So originally this blog post was meant to be about OccupyWallStreet, corporate responsibility, and our call as Christians to respond to corporate injustices, but I decided to save that discussion for a later date. Right now, I feel like any claims I make about how Christians “should” behave should be grounded first and foremost in the Bible, and in what it actually says rather than in what I, as a Christian, selectively remember it saying. Isaiah 58 is a passage I’ve been thinking about a lot over the past few months, both during the summer and now during the school year. I feel like it is used often in books about Christianity and social justice, but very rarely in churches and Bible studies themselves. In the New Revised Standard Version of the Bible, this passage is given the subheading “True and False Worship,” but really I think “Authentic vs. Empty Living” might be more apt. After all, worship is not something done just on Sunday mornings (or Saturdays in this context), but something done each and every day. Every breathe we take can be an act of worship. Every thought we think can be an act of worship. And every item we buy, that too can be an act of worship.
Lord God, make my actions more into your image of true worship. Help me to live authentically. Amen.
58Shout out, do not hold back!
Lift up your voice like a trumpet!
Announce to my people their rebellion,
to the house of Jacob their sins.
2 Yet day after day they seek me
and delight to know my ways,
as if they were a nation that practised righteousness
and did not forsake the ordinance of their God;
they ask of me righteous judgements,
they delight to draw near to God.
3 ‘Why do we fast, but you do not see?
Why humble ourselves, but you do not notice?’
Look, you serve your own interest on your fast-day,
and oppress all your workers.
4 Look, you fast only to quarrel and to fight
and to strike with a wicked fist.
Such fasting as you do today
will not make your voice heard on high.
5 Is such the fast that I choose,
a day to humble oneself?
Is it to bow down the head like a bulrush,
and to lie in sackcloth and ashes?
Will you call this a fast,
a day acceptable to the Lord?
6 Is not this the fast that I choose:
to loose the bonds of injustice,
to undo the thongs of the yoke,
to let the oppressed go free,
and to break every yoke?
7 Is it not to share your bread with the hungry,
and bring the homeless poor into your house;
when you see the naked, to cover them,
and not to hide yourself from your own kin?

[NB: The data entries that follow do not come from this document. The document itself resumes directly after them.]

Estimated by a model fitted to DFT

## MgO(100) on Li2CeP2(0001)
ML-predicted r²SCAN+rVV10 results
interfacial work of separation: 0.5 J/m^2

## Zr(10-11) on cubic CdSe(100)
ML-predicted r²SCAN+rVV10 results
remark: this method failed a lab check: work of separation
interfacial work of separation: 2.5 J/m^2

## P4/mmm Ba2Nb5O9(001) on Fm-3m GdSb(100)
ML-predicted r²SCAN+rVV10 results
interfacial work of separation: 1.5 J/m^2

## TiN(100) on CaPtF6(01-12)
ML-predicted r²SCAN+rVV10 results
remark: this method failed a lab check: work of separation
interfacial work of separation: 1.8 J/m^2

## Co2AlSi2(01-11) on ScTe(10-11)
ML-predicted r²SCAN+rVV10 results
interfacial work of separation: 2.2 J/m^2

## Ni2In3(01-11) on MgPd(110)
ML-predicted r²SCAN+rVV10 results
interfacial work of separation: 2 J/m^2

## Pm-3m Ni3Si(111) on I41/amd BaCu2O2(001)
ML-predicted r²SCAN+rVV10 results
remark: this method failed a lab check: work of separation
interfacial work of separation: 1.3 J/m^2

## NaHoS2(10-14) on ZnSe(110)
ML-predicted r²SCAN+rVV10 results
interfacial work of separation: 0.5 J/m^2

Rough figures, taken from calculations and perturbed at random

With approximate r2SCAN, we obtain for Sb atom at an interstitial site, q = -1 in zircon, ZrSiO4 a long-range migration barrier (along [0 0 1]) of 0.66 eV.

Rough figures, taken from calculations and perturbed at random

## monoclinic HfO2, defect pair of Hf-site Sc and Hf-site Ba
approximate hybrid DFT (HSE06) results
remark: the host may rearrange around Ba_Hf–Sc_Hf(-1); the host may rearrange around Ba_Hf(0)
binding energy (positive if they attract) (Ba_Hf(0) + Sc_Hf(-1) → Ba_Hf–Sc_Hf(-1)): 0.73 eV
Machine-learning estimates, not calculations

crystal; symmetry; system; functional; result
monoclinic HfO2; -; one K atom in an interstitial position and the Ba_Hf substitutional defect on neighbouring sites; ML-HSE06; charge-neutral pair binding energy 4.52 eV
InGaZnO4; P2/m; Y occupying one Zn site with Sr on the Zn sublattice as its nearest neighbour, an ordered alloy; ML-estimated HSE06; binding energy (attraction positive) for Sr_Zn(0) + Y_Zn(+1) → Sr_Zn–Y_Zn(+1) 0.07 eV
alpha-quartz SiO2; -; B_Si-C_i pair; surrogate HSE06; energy gain upon B_Si(-1) + C_i(+2) → B_Si–C_i(+1) 4.92 eV
wurtzite GaN; P63mc; first-neighbour pair formed by one N atom in an interstitial position and Ca on the Ga sublattice; estimated HSE06; binding energy (positive if they attract) (Ca_Ga(0) + N_i(+1) → Ca_Ga–N_i(+1)) 1.38 eV
c-In2O3; -; Ga substituting for In beside Ag in place of one In atom; ML-estimated HSE06; complex binding energy with E_F at mid-gap 0.24 eV
diamond cubic Si; -; N_Si-Na_i complex; ML-HSE06; association energy for N_Si(-1) + Na_i(+1) → N_Si–Na_i(0) 1.16 eV
α-Al2O3; -; complex of a Zn_Al substitution and a Na atom at an interstitial site; estimated HSE06; pair binding energy (Zn_Al(0) + Na_i(+1) → Zn_Al–Na_i(+1)) 0.3 eV
4H-SiC; -; complex of Pt substituting for Si and one Sc atom in place of a host C atom at nearest-neighbour separation; estimated HSE06; neutral complex dissociation energy 1.91 eV
β-Ga2O3; C2/m; Mo_Ga substitution beside Al on the Ga site; estimated HSE06; Fermi-level-dependent binding energy at the conduction band's bottom -0.01 eV
m-ZrO2; -; Lu_Zr-Sc_Zr complex; estimated HSE06; binding energy (positive if they attract) (Lu_Zr(-1) + Sc_Zr(-1) → Lu_Zr–Sc_Zr(-2)) -0.15 eV
hexagonal La2O3; -; 1NN complex of F substituting for O with one Mg atom in place of a host La atom; estimated HSE06; stabilization energy of the pair in F_O(+1) + Mg_La(0) → F_O–Mg_La(+1) 0.27 eV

Estimates for ideal, clean interfaces

{"compound": "RbCl(110) grown on Si(110)", "method": "ML-estimated r²SCAN+rVV10", "ideal work of separation [J/m²]": 0.34}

Surrogate-model predictions

We ran ML-estimated r²SCAN+rVV10 on a PdTe(10-10)/Cu2CdSnS4(001) stack (remark: this method failed a lab check: work of separation) and found that its ideal work of separation is 0.41 J/m².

Rough figures, taken from calculations and perturbed at random

According to approximate HSE06, vacancy-mediated Cu diffusion on the Zn sublattice in zinc-blende ZnS (q=-2, unpaired electrons: 1) has a migration barrier in all three dimensions of 1.18 eV.
At the approximate r²SCAN level, vacancy-mediated B diffusion on the Al sublattice in wurtzite AlN (q=-3) shows a migration energy in the (0 0 1) plane of 1.76 eV.
At the approximate r²SCAN level, vacancy-mediated Si diffusion on the La sublattice in hexagonal La₂O₃ (q=-2) (remark: The lowest form's or the saddle's largest moves, in the smaller cell and then in HSE06, add up to over 0.8 Å, so HSE06's value is less sure) shows a migration energy in the (0 0 1) plane of 2.32 eV.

Estimated by a model fitted to DFT

compound, functional, work of separation [J m⁻²]
P-3m1 BaMg2P2(10-11) on P42/nmc ZrO2(100), ML-r²SCAN+rVV10, 1.07
Pm-3m YMg(100) on Fm-3m Rh(111), ML-r²SCAN+rVV10, 4.13
rock-salt HoS(100) with a tetragonal TaP(103) overlayer, ML-r²SCAN+rVV10, 1.5
rhombohedral KErTe₂(0001) with a rhombohedral RbLaS₂(0001) overlayer, ML-r²SCAN+rVV10, 1.03
CrB-type NiB(010) with a L21 Co₂FeAl(110) overlayer, ML-r²SCAN+rVV10, 3.78
Fd-3m YPt2(110) on P42/mnm RuO2(100), ML-r²SCAN+rVV10, 3.04
P-1 HfZrO4(001) [baddeleyite (001)] on P4/mmm TlAlF4(001), ML-r²SCAN+rVV10, 0.45
orthorhombic Fe₃C(110) with a cubic Co₂MnSi(211) overlayer, ML-r²SCAN+rVV10, 4.07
These calculated values have been blurred a little, so none is exact

| Formula | Symmetry | Case | Theory | Result |
|---|---|---|---|---|
| gallium nitride | - | nearest-neighbor Ge_Ga–F_N pair | approximate hybrid DFT (HSE06) | binding energy E_b for F_N⁰ + Ge_Ga⁺ ⇌ (F_N-Ge_Ga)⁺ (positive means attraction) 0.88 eV |
| monoclinic hafnium oxide | P2_1/c, #14 | nearest-neighbor Zr_Hf–Ta_Hf pair | approximate hybrid DFT (HSE06) | (+/0) defect level above the top of the valence band 3.73 eV |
Estimated by a model fitted to DFT

Within estimated HSE06, Al on Cd's site next to Sn on Cd's site in zinc-blende CdTe is found to have a E_B (neutral) of 0.18 eV.
Ga substituting for Ge paired with substitutional In on the Ge sublattice in rutile GeO2 was studied in surrogate HSE06 (remark: shallow levels aren't counted), where its transition level above valence band (0/-1) equals 0.63 eV.
One S atom in place of a host O atom next to N at an interstitial site in β-Ga2O3 was studied in ML-predicted HSE06, where its binding energy of the complex formed via S_O(0) + N_i(+1) → S_O–N_i(+1) equals 0.23 eV.
Within estimated HSE06, interstitial C next to interstitial Cr in cubic diamond (C) is found to have a stabilization energy of the pair in C_i(0) + Cr_i(+1) → C_i–Cr_i(+1) of 4.43 eV.
Mn migration by the vacancy mechanism in Y2O3 (space group Ia-3) (bixbyite, on Y's site, paired with a vacancy of Y, charge +1) was studied in ML-estimated HSE06, where its migration energy equals 2.98 eV.
Sc on Al's site next to Se on O's site in alpha-Al2O3 was studied in estimated HSE06, where its binding energy of the neutral pair equals 0.16 eV.
Within ML-estimated HSE06, a nearest-neighbor pair of P on the In site and Ge in place of one In atom in bixbyite In2O3 (space group Ia-3) (remark: shallow levels aren't counted) is found to have a transition level for +3/+1 relative to the VBM of 2.32 eV.
Within ML-estimated HSE06, a Nb_Zr substitution paired with a Ta_Zr substitution in monoclinic ZrO2 (space group P21/c) (remark: shallow levels aren't counted) is found to have an energy of the +2/+1 transition above the valence band top of 3.63 eV.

8 Then your light shall break forth like the dawn,
and your healing shall spring up quickly;
your vindicator shall go before you,
the glory of the Lord shall be your rearguard.
9 Then you shall call, and the Lord will answer;
you shall cry for help, and he will say, Here I am.
If you remove the yoke from among you,
the pointing of the finger, the speaking of evil,
10 if you offer your food to the hungry
and satisfy the needs of the afflicted,
then your light shall rise in the darkness
and your gloom be like the noonday.
11 The Lord will guide you continually,
and satisfy your needs in parched places,
and make your bones strong;
and you shall be like a watered garden,
like a spring of water,
whose waters never fail.
12 Your ancient ruins shall be rebuilt;
you shall raise up the foundations of many generations;
you shall be called the repairer of the breach,
the restorer of streets to live in.
13 If you refrain from trampling the sabbath,
from pursuing your own interests on my holy day;
if you call the sabbath a delight
and the holy day of the Lord honourable;
if you honour it, not going your own ways,
serving your own interests, or pursuing your own affairs;
14 then you shall take delight in the Lord,
and I will make you ride upon the heights of the earth;
I will feed you with the heritage of your ancestor Jacob,
for the mouth of the Lord has spoken.